Even for a diehard sci-fi junkie like myself (I swear I’m still cool), Len Wiseman’s remake of the 1990 film Total Recall, although exhilarating at times, leaves much to be desired.

Colin Farrell stars as Douglas Quaid, a blue-collar laborer who lives in an alternate universe where there are two countries connected by “The Fall,” a metro-like transportation unit that runs through the Earth’s core. The world’s two countries, The United Federation of Britain (The UFB) and The Colony, can be likened to The Matrix’s two alternate realities: one (The UFB) is obviously better than the other, and this ‘superior’ realm seeks to destroy the more gritty and less privileged one (The Colony). This setup is a drastic change from the original film’s setting on Mars.

The movie’s troubles begin, as they so often do in the cinematic world, with the film’s casting. The original blockbuster version stars the endlessly entertaining Arnold Schwarzenegger as Quaid, but the new, action-packed movie has opted instead for the bland-as-cardboard Farrell.

Overreaching is the film’s next pitfall. In a year full of movies with political slants, even a seemingly silly sci-fi adventure film like this one has morphed into a sociopolitical project. In addition to the movie’s obvious critique of colonialism and its simplistic commentary on the polarization of power and wealth, issues of environmental protection and nuclear arms proliferation dominate virtually every frame. Total Recall displays a world uninhabitable because of nuclear warfare, with only The UFB and The Colony remaining as uncontaminated locations.

Although this devastating vision seems like an intriguing premise, I could not help but identify portions of other big-hit movies appropriated by this mediocre remake. Instead of a little blue and red pill, Quaid stumbles upon his own transcendental world-view through Recall, a store of fantasy memories that you can install into your brain.

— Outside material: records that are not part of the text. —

Computed values

1. Ti5Mo (P-1), (110) surface, 5.3 Å film: EAM (force field) surface energy per unit area 1.6 J/m^2
2. LaTa₂Ru₃ (P4/mmm): PET-OMAD-S (machine-learned potential) cell volume per atom 18 A^3/atom
3. CrSnO₂ (R3̄m), neutral Sn vacancy defect (VSn), 28-atom supercell: HSE06 hybrid DFT density of electronic states g(E) within roughly 0.4 eV on either side of the Fermi level 0.080 states/eV per atom, spin polarisation near the Fermi level 4.72 %, total spin moment per cell 20.9 μ_B, max. atomic spin moment ms 2.668 μ_B
4. PdAuCu₃(001) slab (C2/c), slab thickness = 4.3 Å: r2SCAN meta-GGA surface energy per unit area 1.4 J/m^2
5. SrGaSiH (P3m1), (11-20) surface, 4.2 Å film: HSE06 hybrid DFT IP 4.1 eV
6. OsO₂Cl₂ (I4/mmm), 2D form, number of layers: 2: r²SCAN+D3(BJ) (remark: doubtful) total magnetic moment per atom 0.2 Bohr magnetons per atom
7. Au₃In₄Sb₂(100) slab (Immm), slab thickness = 9.3 Å: GGA-PBEsol surface energy per unit area 0.6 J/m^2
8. Fe₂PdAl₂B₂ (Cmmm): GGA-PBEsol computed band gap 0.0 eV
9. MoSn3S4Te4 (Cm): MVS density of electronic states g(E) within roughly 0.4 eV on either side of the Fermi level 0.443 states/eV per atom
10. BaAuP (P-3m1), neutral P vacancy, 54-atom cell: r2SCAN meta-GGA density of electronic states g(E) within roughly 0.4 eV on either side of the Fermi level 0.214 states/eV per atom
11. Ti2Mo3Si3 (C2/c): GGA-PBEsol density of electronic states g(E) within roughly 0.4 eV on either side of the Fermi level 0.632 states/eV per atom
12. Sc₂CoSiGe(010) slab (C2/m), slab thickness = 7.8 Å: GAM (remark: doubtful: it includes the strain energy of another functional's geometry) surface energy per unit area 2.1 J/m^2
13. La₃MnGaS₇ (P6₃), neutral O in an interstitial position (Oᵢ), supercell size: 24 atoms, reference: pure elements: r2SCAN meta-GGA (remark: not the ground state) E_f -0.7 eV
14. ZrPdSb(001) slab (Pnma), slab thickness = 4.0 Å: PET-OMAD-S (machine-learned potential) surface energy per unit area 1.4 J/m^2
15. Sr₃TiFe₂O₉ (P3̄m1), Ru substituting for Fe (RuFe), site fraction 1/6: r²SCAN-L density of electronic states g(E) within roughly 0.4 eV on either side of the Fermi level 0.270 states/eV per atom, spin polarisation near the Fermi level 15.43 %, total spin moment per cell 21.04 μ_B, max. atomic spin moment ms 3.592 μ_B
16. LaPdGeN(100) slab (P4/nmm), slab thickness = 3.9 Å: r²SCAN+SOC computed band gap 0.0 eV
17. rubidium hexafluoroscandate (Fm3̄m): WC (remark: doubtful: it includes the strain energy of another functional's geometry) ΔEf -3.3 eV per atom
18. BaSi2 (P4332), neutral Si interstitial, 24-atom cell, Si-rich: DFT-LDA (remark: doubtful: it includes the strain energy of another functional's geometry) E_f 1.8 eV
19. GaAlAs2 (P3m1), Pb substituting for Ga (site 1 of 3), 1 in 12: r2SCAN meta-GGA substitutional energy 2.0 eV
20. ordered Ge₀.₁₂₅Si₀.₈₇₅ (Pmm2): r²SCAN+rVV10 computed largest energy gap near the Fermi level 0.436 eV, computed electronic gap between occupied and empty levels 0.436 eV
21. akimotoite (magnesium metasilicate) (R3̄), Re substituting for Mg (ReMg), site fraction 1/14: AK13 (remark: doubtful: differences from other cells or methods may come from unequal k-meshes, smearings or other settings) max. atomic spin moment ms 0.911 μ_B
22. GaB4As5 (Imm2), (100) surface, 5.2 Å film: HISS (remark: doubtful: it includes the strain energy of another functional's geometry) surface energy per unit area 1.3 J/m^2
23. Ti₅MnPt₆(001) slab (Immm), slab thickness = 5.9 Å: SevenNet-0 (machine-learned potential) surface energy per unit area 1.5 J/m^2
24. Nb2AuC (R3m), (11-20) surface, 4.7 Å film: HSE06 hybrid DFT (remark: doubtful: it includes the strain energy of another functional's geometry) surface energy per unit area 2.3 J/m^2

This appropriated device, of course, leads me into a tirade about stolen sets. The machinery that gives Quaid a new and potentially false sense of reality looks like something out of Minority Report, and the same could be said of the machinery’s location. Even the cars used to get around are almost identical to those used by a young Obi-Wan Kenobi to move through an eerily similar metropolitan environment in the second Star Wars prequel. “The Fall” contraption is basically an updated version of ships from Star Trek.

Beyond the film’s sets and props, Total Recall has a plot that might as well have been cobbled together from pieces of much better scripts. After entering Recall, for example, Quaid is completely unaware of who he is, and he uses his new-found expertise to find a bank with a safety deposit box full of passports and keys to an apartment after employing superhuman strength and agility to escape from his assailants.

And, of course, the movie makes sure to pull from the cliched cast of action-movie ‘types,’ from the vengeful Bride (à la Kill Bill) to the tough yet gorgeous secret agent (à la 007’s Bond girls).
Throughout the film, you ask yourself, “Is this a dream or not?” At the same time, you don’t really care, and you’re constantly conscious of the fact that you’ve seen this all before (what’s up, Leonardo DiCaprio — did the spinning top ever stop?).

All in all, I cannot say I slept through Total Recall, only because I was too busy relating it to every other sci-fi action movie I’ve ever come across. Unfortunately, unlike those films, Wiseman’s movie has nothing to offer but stolen — and damaged — goods.